Hf-W Model Ages of Core Formation.

The preexposure ε¹⁸²W values can be used to calculate Hf-W model ages for each group of iron meteorites. These ages provide the time of a single event of Hf/W fractionation from a reservoir with chondritic ¹⁸⁰Hf/¹⁸⁴W, which in case of the iron meteorites presumably occurred by metal–silicate separation during core formation. The model age is calculated using the relation

$$\mathrm{\Delta }t=-\frac{1}{\mathrm{\lambda }}\ln \left[\frac{{\left({\mathrm{\epsilon }}^{182}\mathrm{W}\right)}_{\text{Sample}}-{\left({\mathrm{\epsilon }}^{182}\mathrm{W}\right)}_{\text{Chondrites}}}{{\left({\mathrm{\epsilon }}^{182}\mathrm{W}\right)}_{\text{SSI}}-{\left({\mathrm{\epsilon }}^{182}\mathrm{W}\right)}_{\text{Chondrites}}}\right],$$ [S2]

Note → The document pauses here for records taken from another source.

Computed values

- H3Si–OH + HF: CCSD(T) (PySCF, basis: def2-TZVPD) activation energy barrier 0.870 eV
- COF2 leaving (H3C)3Si-OCF3: OrbMol (a learned potential, on PBE0 structures) activation energy barrier 1.518 eV, energy of products relative to reactants 0.031 eV
- reaction of F3Si–OSiF3 with HF and CH3OH: CCSD(T) (Psi4, jul-cc-pV(D+d)Z) activation energy barrier -0.489 eV
- expulsion of CF2 from F3Si–CF3: MP2 (PySCF, basis: jun-cc-pV(Q+d)Z) activation energy barrier 1.206 eV
- exchange reaction of COF2 with (HO)3Si-OH: MP2 (Psi4, basis: jun-cc-pV(Q+d)Z) activation energy barrier 1.196 eV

When an aluminum-on-tin substitution in SnHg₃Se₄ in I4̄2m, #121 (1-in-4 replacement) is calculated with HSE06, the calculated widest gap near the Fermi level is 0.450 eV and the calculated gap between filled and empty levels is 0.000 eV. When Cs₂PtF₄Cl₂ in I4/mmm, #139 is calculated with TASK, the calculated widest gap near the Fermi level is 2.564 eV and the calculated gap between filled and empty levels is 2.564 eV. When MgCd4Zn3S8 in Pm is calculated with DD-r2SCANH, the calculated widest gap near the Fermi level is 3.063 eV and the calculated gap between filled and empty levels is 3.063 eV. Measurements on undoped Cu2ZnGeS4 (I-4) find a band gap of 2.25 eV (single crystal, spectroscopic ellipsometry at room temperature). When Ca substituting for Zn in kesterite Cu2ZnGeS4 in I-4 (1 in 5) is calculated with r2SCAN0, the calculated widest gap near the Fermi level is 3.070 eV and the calculated gap between filled and empty levels is 3.070 eV. When CaMgRuH6 in F-43m is calculated with LMBJ, the calculated widest gap near the Fermi level is 3.327 eV and the calculated gap between filled and empty levels is 3.327 eV. When neutral selenium on the tellurium site (site 1 of 3) in Pb₂Sn₂SeTe₃ in P1, #1 (32-site supercell) is calculated with HSE06, the calculated widest gap near the Fermi level is 0.539 eV and the calculated gap between filled and empty levels is 0.539 eV. In experiments on HgSe (F-43m), the band gap is 0.0 eV (zero-gap material). We ran DD-r2SCANH+SOC on cinnabar-type HgSe in P3₂21, #154 and found that its calculated widest gap near the Fermi level is 1.595 eV and its calculated gap between filled and empty levels is 1.595 eV. When InAsS₄ in I4̄, #82 is calculated with DD-RSH-CAM, the calculated widest gap near the Fermi level is 3.525 eV and the calculated gap between filled and empty levels is 3.525 eV. We ran HSE06 on HgGa₄Sb₄Se in Cm, #8 and found that its calculated widest gap near the Fermi level is 0.492 eV and its calculated gap between filled and empty levels is 0.492 eV. We ran HSE06 on Mn2InTaO6 in R3 and found that its calculated widest gap near the Fermi level is 3.641 eV, its calculated gap between filled and empty levels is 3.641 eV and its largest spin moment on one atom is 4.373 μB. We ran HSE12s on neutral tellurium on the cadmium site (next to 1 S and 3 Te) in Cd₂Zn₂STe₃ in Pm, #6 (32-site supercell) and found that its calculated widest gap near the Fermi level is 0.832 eV. In experiments on In0.75Ga0.25P (P63mc), the band gap is 1.6 eV (nanostructure, 10 K, photoluminescence assigned to band-to-band emission). When a sulfur-on-phosphorus substitution (site 3 of 4) in In₃GaP₄ in Pm, #6 (1-in-16 replacement) is calculated with HSE06, the calculated widest gap near the Fermi level is 1.431 eV and the calculated gap between filled and empty levels is 0.000 eV. We ran vdW-DF-C09 on Sr₃AlO₄H in I4/mcm, #140 and found that its calculated widest gap near the Fermi level is 4.519 eV and its calculated gap between filled and empty levels is 4.519 eV. When a copper-on-cadmium substitution (site 2 of 2) in BeCd₃O₄ in Pmn2₁, #31 (1-in-12 replacement) is calculated with SCAN0, the calculated widest gap near the Fermi level is 2.832 eV, the calculated gap between filled and empty levels is 2.832 eV, the net spin moment of the cell is 1 μB and the largest spin moment on one atom is 0.823 μB. When neutral magnesium on the selenium site (next to 1 Mg and 3 Zn) in Mg₃Zn₃S₄Se₂ in Cm, #8 (36-site supercell) is calculated with r2SCAN0, the calculated widest gap near the Fermi level is 2.679 eV and the calculated gap between filled and empty levels is 2.679 eV. We ran HSE06 on a phosphorus-on-nitrogen substitution in Mg₂SnSiN₄ in I4̄2m, #121 (x_P = 5%) and found that its calculated widest gap near the Fermi level is 2.091 eV and its calculated gap between filled and empty levels is 2.091 eV. When Cs2PbZn2S4 in C2/m is calculated with PBEsol, the calculated widest gap near the Fermi level is 1.511 eV and the calculated gap between filled and empty levels is 1.511 eV. As measured, undoped CdAs2 (tetragonal, I4122) has a band gap of 1.0 eV. We ran HSE06 on Pd substituting for As in CdAs2 in I4122 (1 in 16) and found that its calculated widest gap near the Fermi level is 0.637 eV and its calculated gap between filled and empty levels is 0.000 eV. We ran SCAN on AgInSnTe₄ in I4̄, #82 and found that its calculated widest gap near the Fermi level is 0.758 eV and its calculated gap between filled and empty levels is 0.758 eV. When the neutral ruthenium vacancy in Ta₂RuNiSi₂ in R3m, #160 (24-site supercell) is calculated with PBEsol, the calculated widest gap near the Fermi level is 0.363 eV and the calculated gap between filled and empty levels is 0.000 eV. Measurements on undoped KCdCO3F (P-6m2) find an optical gap of 5.11 eV (powder, diffuse reflectance). We ran LDA on a chlorine-on-oxygen substitution in KCdCO₃F in P6̄c2, #188 (1-in-18 replacement) and found that its calculated widest gap near the Fermi level is 2.458 eV and its calculated gap between filled and empty levels is 0.000 eV. When neutral sulfur on the selenium site (site 3 of 3) in HgZnSSe in Cm, #8 (48-site supercell) is calculated with HSE06, the calculated widest gap near the Fermi level is 0.708 eV and the calculated gap between filled and empty levels is 0.708 eV. When an aluminum-on-gallium substitution in half-Heusler LiGaSi (1-in-16 replacement) is calculated with HSE06, the calculated widest gap near the Fermi level is 0.562 eV and the calculated gap between filled and empty levels is 0.562 eV. When a sheet of MnS2 is calculated with HSE06, the calculated widest gap near the Fermi level is 0.800 eV, the calculated gap between filled and empty levels is 0.800 eV and the largest spin moment on one atom is 3.441 μB. We ran r2SCAN+rVV10 on a tin-on-copper substitution in wurtzite-stannite Cu₂HgSiS₄ (1-in-8 replacement) and found that its calculated widest gap near the Fermi level is 0.745 eV and its calculated gap between filled and empty levels is 0.000 eV. We ran HSE06 on NaLi₂InF₆ in R3, #146 and found that its calculated widest gap near the Fermi level is 7.599 eV and its calculated gap between filled and empty levels is 7.599 eV. We ran HSE06 on a carbon-on-phosphorus substitution in a sheet of CaPS₃ (1-in-6 replacement) (remark: doubtful: the cell's symmetry or starting geometry may have kept it from a lower structure) and found that its calculated widest gap near the Fermi level is 2.550 eV, its calculated gap between filled and empty levels is 1.055 eV and its largest spin moment on one atom is 0.198 μB. We ran DD-r2SCANH on Ca₂CrTaO₆ in C2/m, #12 (remark: not the ground state) and found that its calculated widest gap near the Fermi level is 4.331 eV, its calculated gap between filled and empty levels is 4.331 eV and its largest spin moment on one atom is 2.570 μB. Measurements on undoped LaNbO4 (monoclinic fergusonite, C2/c) find a band gap of 4.35 eV (powder, UV-vis diffuse reflectance). When a gallium-on-niobium substitution in fergusonite LaNbO₄ in C2/c, #15 (1-in-4 replacement) is calculated with r2SCAN+rVV10, the calculated widest gap near the Fermi level is 3.494 eV and the calculated gap between filled and empty levels is 0.594 eV. We ran HSE06 on the neutral selenium vacancy (site 2 of 2) in Cd₂SSe in P1̄, #2 (36-site supercell) and found that its calculated widest gap near the Fermi level is 0.651 eV and its calculated gap between filled and empty levels is 0.000 eV. In the lab, undoped Cu2HgGeS4 (high-temperature orthorhombic, Pmn21) shows a band gap of 1.6 eV. We ran HSEsol on a molybdenum-on-germanium substitution in stannite-type Cu₂HgGeS₄ (1-in-5 replacement) (remark: doubtful) and found that its calculated widest gap near the Fermi level is 0.737 eV. We ran LC-ωPBE on MgScGaS₄ in Imma, #74 and found that its calculated widest gap near the Fermi level is 6.197 eV and its calculated gap between filled and empty levels is 6.197 eV.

where (ε¹⁸²W)_Sample represents the preexposure ε¹⁸²W of any iron meteorite group, ε¹⁸²W_chondrites is the composition of carbonaceous chondrites (−1.91 ± 0.08) (57), ε¹⁸²W_SSI is the Solar System initial of –3.49 ± 0.07 as obtained from CAI (44), and λ is the decay constant of ¹⁸²Hf of 0.078 ± 0.002 My⁻¹ (2σ) (58). The distinct preexposure ε¹⁸²W values obtained for the iron meteorite groups from this study (IC, IIC, IID, IIF, IIIE, and IIIF) yield a range of Hf-W model ages from ∼0.3 My to ∼2.8 My after CAI formation (Table S5), consistent with the range of ages determined previously for the major iron meteorite groups (IIAB, IIIAB, IVA, and IVB) (15). Nevertheless, the CC iron meteorite groups exhibit on average younger Hf-W model ages of ∼2.2–2.8 My after CAI formation than the NC groups (∼0.3–1.8 My).

Thermal Model.

To quantify the relationship between the timing of accretion and core formation, we modeled the thermal evolution of bodies internally heated by ²⁶Al decay (15). This model assumes single-stage core formation at a given temperature, but this assumption is not always valid, especially for volatile-depleted, S-poor bodies (15). In such bodies (e.g., IIIF, IVA, and IVB), silicate melt extraction probably preceded the melting of a significant portion of the Fe metal and also removed most of the heat-producing ²⁶Al from the mantle (59). Thus, heating slowed down considerably following silicate melt extraction, making it difficult to reliably estimate the timing of final metal melting and core formation in these volatile-depleted, S-poor bodies. In contrast, in volatile- and S-rich bodies, most of the Fe metal was already molten at the time of silicate melt extraction, meaning that the separation of silicate and metal melts probably occurred at about the same time. Thus, for modeling the thermal evolution of volatile-rich bodies, the effect of ²⁶Al removal during silicate melt extraction is inconsequential for estimating the relation between time of core formation and time of parent body accretion. For this reason, any difference in accretion time between CC and NC iron meteorite parent bodies is most easily assessed using the most volatile-rich groups (i.e., NC groups IC and IIAB vs. CC groups IIC, IID, and IIF).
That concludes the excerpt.